──────── Supplied passage ────────

Egyptians Turn to Real Estate, Push Prices Up 50 Percent

Published May 16th, 2017 - 06:00 GMT
The majority of Egyptians are investing in real estate as a safe haven against the large changes in the value of the Egyptian pound. (File photo)
The majority of Egyptians are investing in real estate as a safe haven against the large changes in the value of the Egyptian pound. (File photo)

The majority of Egyptians are choosing to buy property as a safe haven against the large changes in the value of the Egyptian pound, which prompted many companies to raise prices to stimulate clients to buy at the moment, in addition to convincing them that the value of real estate increases with the high prices.

A recent study conducted by YouGov revealed that the trend of 48% of respondents wanted to invest in real estate after the pound’s flotation.

Tom Rhodes, exhibition director of Cityscape Egypt, said that real estate developers have raised their prices by rates ranging between 25% and 30%, following the decision to float the Egyptian pound last November.

Emad Al-Masoudi, the chief executive of the online portal Aqarmap, told Daily News Egypt that real estate prices rose during the last three months of 2016 by 16% to 35% during the year, while property prices in the previous year rose by 13%.

The cost of construction increased by 100%, while the natural increase in prices reached 40% to 50%.

At the same time, real estate prices during the first three months of the current year saw a monthly increase of 5%, recording a 15% increase during the total three months. This increase is an adverse reaction to high inflation.

Al-Masoudi added that it is certainly a corrective case to adjust market prices to match the dollar.

At the Cityscape Egypt Conference held in March, he said that real estate prices rose by 9% during one month after the floating of the pound and rose again by 5% at the beginning of the current year, and then again by about 35% during the first quarter of the current year. He expected that prices would continue to rise to 50%, but not more than that.

Ashraf Dowidar, CEO of ARDIC for Real Estate Development, told Daily News Egypt that the company raised its prices by 25%, adding that this increase came as a result of the contracts signed with contractors at the time of having the price of the dollar at EGP 7, but that when the company opened the door of booking units, the dollar reached EGP 12, up about 70%; and in the current period after the flotation, the dollar value reached EGP 18 and the contractors are asking for an adjustment in the price.

────────

Exercise brief:
In one to three sentences, explain why, according to the article on Egyptian real estate, the majority of Egyptians are choosing to buy property.

──────── Dataset entries ────────

PbBa (Cmcm) was studied in PBE, where its magnetic moment equals 0.00 Bohr magnetons per atom.

Within r2SCAN, Ca3YNi6 (Amm2) is found to have a magnetic moment of 0.00 Bohr magnetons per atom.

Within r2SCAN, Ga2Pd3Ba (P6/mmm) is found to have a magnetic moment of 0.00 Bohr magnetons per atom.

K2AsF5 (Cmcm) was studied in r2SCAN, where its magnetic moment equals 0.00 Bohr magnetons per atom.

Within r2SCAN+rVV10, WO3 (I-42d) is found to have a magnetic moment of 0.00 Bohr magnetons per atom.

Co3Th3Sb4 (I-43d) was studied in r2SCAN+rVV10, where its magnetic moment equals 0.30 Bohr magnetons per atom.

Within r2SCAN, SrSO4 (I-42m) is found to have a magnetic moment of 0.00 Bohr magnetons per atom.

Within PBE, Ni4Cs2As3P (P4mm) is found to have a magnetic moment of 0.00 Bohr magnetons per atom.

Within r2SCAN, TaCeC2 (Pmmn) (remark: the magnetic order is undecided) is found to have a magnetic moment of 0.17 Bohr magnetons per atom.

Within r2SCAN, HgCa26S27 (Fm-3m) is found to have a magnetic moment of 0.00 Bohr magnetons per atom.

Within HSE06+D3, Cs2S (P-3m1) is found to have a magnetic moment of 0.00 Bohr magnetons per atom.

Within r2SCAN+rVV10, BeZnSe2 (Pna21) is found to have a magnetic moment of 0.00 Bohr magnetons per atom.

CaGeCl6 (P312) was studied in vdW-DF-cx, where its magnetic moment equals 0.00 Bohr magnetons per atom.

Within r2SCAN, TaCdF7 (Imma) is found to have a magnetic moment of 0.00 Bohr magnetons per atom.

TiSiSe (Pnma) was studied in r2SCAN+rVV10, where its magnetic moment equals 0.00 Bohr magnetons per atom.

Within r2SCAN, CdKAs (P4/nmm) is found to have a magnetic moment of 0.00 Bohr magnetons per atom.

HfCaCsF7 (Cmcm) was studied in r2SCAN, where its magnetic moment equals 0.00 Bohr magnetons per atom.

Within r2SCAN+D4, AsOCl (P4/nmm) is found to have a magnetic moment of 0.00 Bohr magnetons per atom.

AuSc2 (Pnma) was studied in r2SCAN, where its magnetic moment equals 0.00 Bohr magnetons per atom.

In2Tm (Cmmm) was studied in r2SCAN (remark: 4f moments left out), where its magnetic moment equals 0.00 Bohr magnetons per atom.

Within r2SCAN, Pd2IrSc3Sm3 (P-62m) (remark: 4f moments left out) is found to have a magnetic moment of 0.00 Bohr magnetons per atom.

Li2CdCl4 (Pbam) was studied in r2SCAN+rVV10, where its magnetic moment equals 0.00 Bohr magnetons per atom.

InTeBr (P21/c) was studied in r2SCAN+rVV10, where its magnetic moment equals 0.00 Bohr magnetons per atom.

CuLiTe (P4/nmm) was studied in r2SCAN+D4, where its magnetic moment equals 0.00 Bohr magnetons per atom.

Lu2MgTe4 (Fd-3m) was studied in r2SCAN+rVV10, where its magnetic moment equals 0.00 Bohr magnetons per atom.

Within r2SCAN, Th3PoO8 (Pm-3m) is found to have a magnetic moment of 0.00 Bohr magnetons per atom.

Y2O5C (C2/c) was studied in r2SCAN, where its magnetic moment equals 0.00 Bohr magnetons per atom.

Within r2SCAN, Pr3Pd6Ga2 (Immm) (remark: 4f moments left out) is found to have a magnetic moment of 0.00 Bohr magnetons per atom.

Within r2SCAN+rVV10, ThOI2 (C2/m) is found to have a magnetic moment of 0.00 Bohr magnetons per atom.

Within r2SCAN+rVV10, CdI2O6 (Cmc21) is found to have a magnetic moment of 0.00 Bohr magnetons per atom.

Within PBE, Ga2Ir2Ba (I4/mmm) is found to have a magnetic moment of 0.00 Bohr magnetons per atom.

K2SnWO6 (Fm-3m) was studied in r2SCAN, where its magnetic moment equals 0.00 Bohr magnetons per atom.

────────

Solution to the problem:
The majority of Egyptians are choosing to buy property because they treat it as a safe haven against the large changes in the value of the Egyptian pound.